Two principal and different states of passive and active capacity of being determined1 can be distinguished in man; in like manner two states of passive and active determination.2 The explanation of this proposition leads us most readily to our end.

The condition of the state of man before destination or direction is given him by the impressions of the senses is an unlimited capacity of being determined. The infinite of time and space is given to his imagination for its free use; and, because nothing is settled in this kingdom of the possible, and therefore nothing is excluded from it, this state of absence of determination can be named an empty infiniteness, which must not by any means be confounded with an infinite void.

Now it is necessary that his sensuous nature should be modified, and that in the indefinite series of possible determinations one alone should become real. One perception must spring up in it.
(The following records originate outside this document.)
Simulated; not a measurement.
{"material": "amorphous Sm₀.₇B₀.₃O₁.₅ on GaN", "family": "amorphous insulators on GaN and silicon carbide", "design": {"channel": "GaN", "host": "Sm", "guest": "B", "share": 0.3, "nitrogen": 0}, "what": "one periodic stack of amorphous Sm₀.₇B₀.₃O₁.₅ and GaN(0001), with two interfaces", "formula": "Ga120Sm31B13H18N120O75", "method": "Quenched from the melt with the learned potential PET-MAD, and partly relaxed in r²SCAN (our DFT code) with the channel's inner planes held. The barriers use this stack's line-up, HSE06 edges for the channel, and dielectric-dependent PBE0 edges for the vibrating glass. The channel is two mirrored halves, whose backs are capped with hydrogen and face each other across a gap.", "check_against_measurements": {"summary": "Barriers for holes were compared with 18 photoemission values from three groups, mostly of simple oxides on GaN. A change of insulator within one group's values was 0.63 eV off, against 1.03 eV for predicting no change, but among the metal oxides alone it was hardly better than predicting no change. Barriers for electrons failed the same check (1.6 eV off, no better than no change), and oxynitrides, the interface's own dipole and the other properties are unchecked.", "properties": {"barrier for holes": {"bar": "missed, with an error in a change of 0.63 eV, where 0.5 was allowed and predicting no change gives 1.03", "least_change_taken_as_resolved": "0.65 eV"}}, "failed": {"barrier for electrons": "an error in a change of 1.63 eV, against a bar of 0.50 and 1.60 for predicting no change"}}, "known_limit": "Against 12 measured cases on GaN and SiC, ten of this method's conduction edges were within about 0.8 eV, as often high as low. MgO's was about 3 eV too low, and that of an oxide of Al and Ti 1.5 eV too high. So a change in the barrier for electrons between insulators 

"Ni", "Ni", "Ni", "Ni", "Ni", "Ni", "Ni", "Ni", "Ni", "Ni", "Zr", "Zr", "Zr", "Zr"], "cartesian_positions_angstrom": [[-5.694, 2.905, -15.497], [-3.578, 4.092, -15.587], [-3.86, 7.015, -15.338], [-2.045, 0.862, -15.329], [-1.656, 8.212, -15.27], [0.128, 4.712, -15.164], [0.861, 2.145, -14.957], [2.205, 6.181, -15.088], [-4.894, 5.322, -14.237], [-2.056, 5.527, -14.118], [-3.536, 9.535, -13.891], [0.156, 7.07, -13.986], [-1.173, 2.868, -13.917], [1.966, 4.047, -13.903], [-3.902, 2.109, -13.706], [-0.562, 0.612, -13.709], [-6.238, 3.888, -13.32], [-1.741, 7.874, -12.82], [-4.007, 7.049, -12.754], [0.188, 4.838, -12.566], [1.708, 6.795, -12.447], [-4.111, 4.518, -12.115], [1.172, 2.232, -12.066], [-1.946, 3.698, -12.03], [-1.708, 1.444, -11.799], [-4.098, 11.19, -11.739], [-1.958, 9.848, -11.576], [0.006, 7.974, -11.518], [-1.904, 5.911, -11.406], [-4.021, 9.006, -10.715], [-3.839, 2.456, -10.698], [-4.064, 6.298, -10.482], [0.198, 5.818, -10.331], [-0.497, 3.454, -10.354], [-0.032, 1.021, -10.009], [1.877, 7.694, -9.918], [-2.058, 9.756, -9.242], [-2.086, 2.099, -9.135], [-1.992, 5.942, -9.066], [2.214, 5.692, -8.977], [-5.918, 5.921, -8.983], [-5.87, 3.842, -7.725], [-1.926, 7.897, -7.704], [-1.986, 3.988, -7.646], [1.952, 7.842, -7.577], [-5.899, 7.802, -7.498], [-0.026, 7.836, -6.24], [-3.942, 3.906, -6.25], [-3.866, 7.839, -6.238], [0.035, 0.011, -6.267], [-0.049, 3.931, -6.215], [-3.921, 1.96, -4.852], [-3.921, 5.881, -4.852], [-3.921, 9.802, -4.852], [0.0, 1.96, -4.852], [0.0, 5.881, -4.852], [1.96, 5.881, -3.465], [-1.96, 1.96, -3.465], [-1.96, 5.881, -3.465], [-1.96, 9.802, -3.465], [-5.881, 5.881, -3.465], [1.96, 7.841, -2.079], [-1.96, 3.921, -2.079], [-1.96, 7.841, -2.079], [-5.881, 3.921, -2.079], [1.96, 3.921, -2.079], [-3.921, 7.841, -0.693], [0.0, 0.0, -0.693], [0.0, 3.921, -0.693], [0.0, 7.841, -0.693], [-3.921, 3.921, -0.693], [-3.921, 9.802, 0.693], [0.0, 1.96, 0.693], [0.0, 5.881, 0.693], [-3.921, 1.96, 0.693], [-3.921, 5.881, 0.693], [-1.96, 5.881, 2.079], [-1.96, 9.802, 2.079], [-5.881, 5.881, 2.079], [1.96, 5.881, 2.079], [-1.96, 1.96, 2.079], [-1.96, 7.841, 3.465], [-5.881, 3.921, 3.465], [1.96, 3.921, 3.465], [1.96, 7.841, 3.465], [-1.96, 3.921, 3.465], [0.0, 3.921, 4.852], [0.0, 7.841, 4.852], [-3.921, 3.921, 4.852], [-3.921, 7.841, 4.852], [0.0, 0.0, 4.852], [0.04, 5.888, 6.256], [-3.94, 1.946, 6.314], 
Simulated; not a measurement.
{"formula": "Ba2CrTaO6", "space_group": "Fm-3m", "property": "electronic permittivity and Born charges", "method": {"name": "HSE06 perturbation theory, with the ions held, on the structure from r²SCAN+U (U = 1 eV on Cr), in its magnetic order and averaged over that order's domains", "program": "dft", "known_error": "In our tests of HSE06 on 15 magnetic insulators, beside four in which it gave no value or didn't finish, the electronic permittivity was typically 6% from the measured one, and no crystal's mean error was much over 10%, except in two compounds of Eu, whose values were 20 and 51% too high."}, "notes": ["The indices and the reflectance, at normal incidence, hold well below the gap and above the vibrations, and the polarisability is by Clausius and Mossotti's relation.", "Tensors have x along a and y in the plane of a and b, and a Born tensor is that of the atom at its site's listed position, with a row for each direction of the field.", "The structure's stability wasn't tested in HSE06.", "The values leave out spin–orbit coupling.", "The remaining notes are on the crystal's structure and ground state.", "In our tests on oxides, the gap in r²SCAN with a U missed measured ones by 0.5 eV on average, and was about as often too wide as too narrow.", "r²SCAN+U can choose the wrong magnetic order, or give one to a crystal that really has none."], "caution": "The crystal's structure or ground state is in some doubt; see the notes after the results.", "structure": {"cell": {"a": 8.061}, "sites": [["Ba", "8c", 0.25, 0.25, 0.25], ["Cr", "4a", 0, 0, 0], ["Ta", "4b", 0.5, 0.5, 0.5], ["O", "24e", 0.2519, 0, 0]], "relaxed_in": "r²SCAN+U (U = 1 eV on Cr)", "starting_structure": "a calculated one from the Alexandria database"}, "values": {"electronic_permittivity": 4.71, "refractive_index": 2.17, "principal_refractive_indices": [2.171, 2.171, 2.171], "birefringence": 0.0, "reflectance_below_the_gap": 0.136, "electronic_polarisability_Å3_per_formula_unit": 17.3, "electronic_permittivity_tensor": [[4.71, 0, 0], [0, 4.71, 0], [0, 0, 4.71]], "born_charges_e": [{"site": "Ba", "mean": 2.79}, {"site": "Cr", "mean": 4.02}, {"site": "Ta", "mean": 7.08}, {"site": "O", "mean": -2.78, "tensor": [[-4.59, 0, 0], [0, -1.87, 0], [0, 0, -1.87]]}]}, "ground_state": {"method": "r²SCAN+U", "program": "dft", "energy_above_hull_meV_per_atom": 0, "magnetic_order": "antiferromagnetic"}, "notes_on_the_results": {"notes": ["The remaining notes are on the crystal's structure and ground state.", "In rougher runs, whose k-points may differ, another magnetic order lies only 1.8 meV per Cr above the one that is given, and has a gap in r²SCAN+U that is about 0.5 eV wider."]}, "run_times": {"this_property": ["HSE06 single point (20 atoms, 3×3×3 k-mesh, spin-polarised): 17 s on 16 vCPUs (AMD EPYC).", "HSE06 DFPT permittivity and Born charges with their ground state (20 atoms, 3×3×3 k-mesh, further k-points of its own for the field's response, spin-polarised): 2.4 min on 32 vCPUs (AMD EPYC).", "Together these used 82 vCPU-minutes."]}}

That which, in the previous state of determinableness, was only an empty potency becomes now an active force, and receives contents; but at the same time, as an active force it receives a limit, after having been, as a simple power, unlimited. Reality exists now, but the infinite has disappeared. To describe a figure in space, we are obliged to limit infinite space; to represent to ourselves a change in time, we are obliged to divide the totality of time. Thus we only arrive at reality by limitation, at the positive, at a real position, by negation or exclusion; to determination, by the suppression of our free determinableness.

But mere exclusion would never beget a reality, nor would a mere sensuous impression ever give birth to a perception, if there were not something from which it was excluded, if by an absolute act of the mind the negation were not referred to something positive, and if opposition did not issue out of nonposition. This act of the mind is styled judging or thinking, and the result is named thought.

Before we determine a place in space, there is no space for us; but without absolute space we could never determine a place. The same is the case with time. Before we have an instant, there is no time to us; but without infinite time-eternity-we should never have a representation of the instant. Thus, therefore, we can only arrive at the whole by the part, to the unlimited through limitation; but reciprocally we only arrive at the part through the whole, at limitation through the unlimited.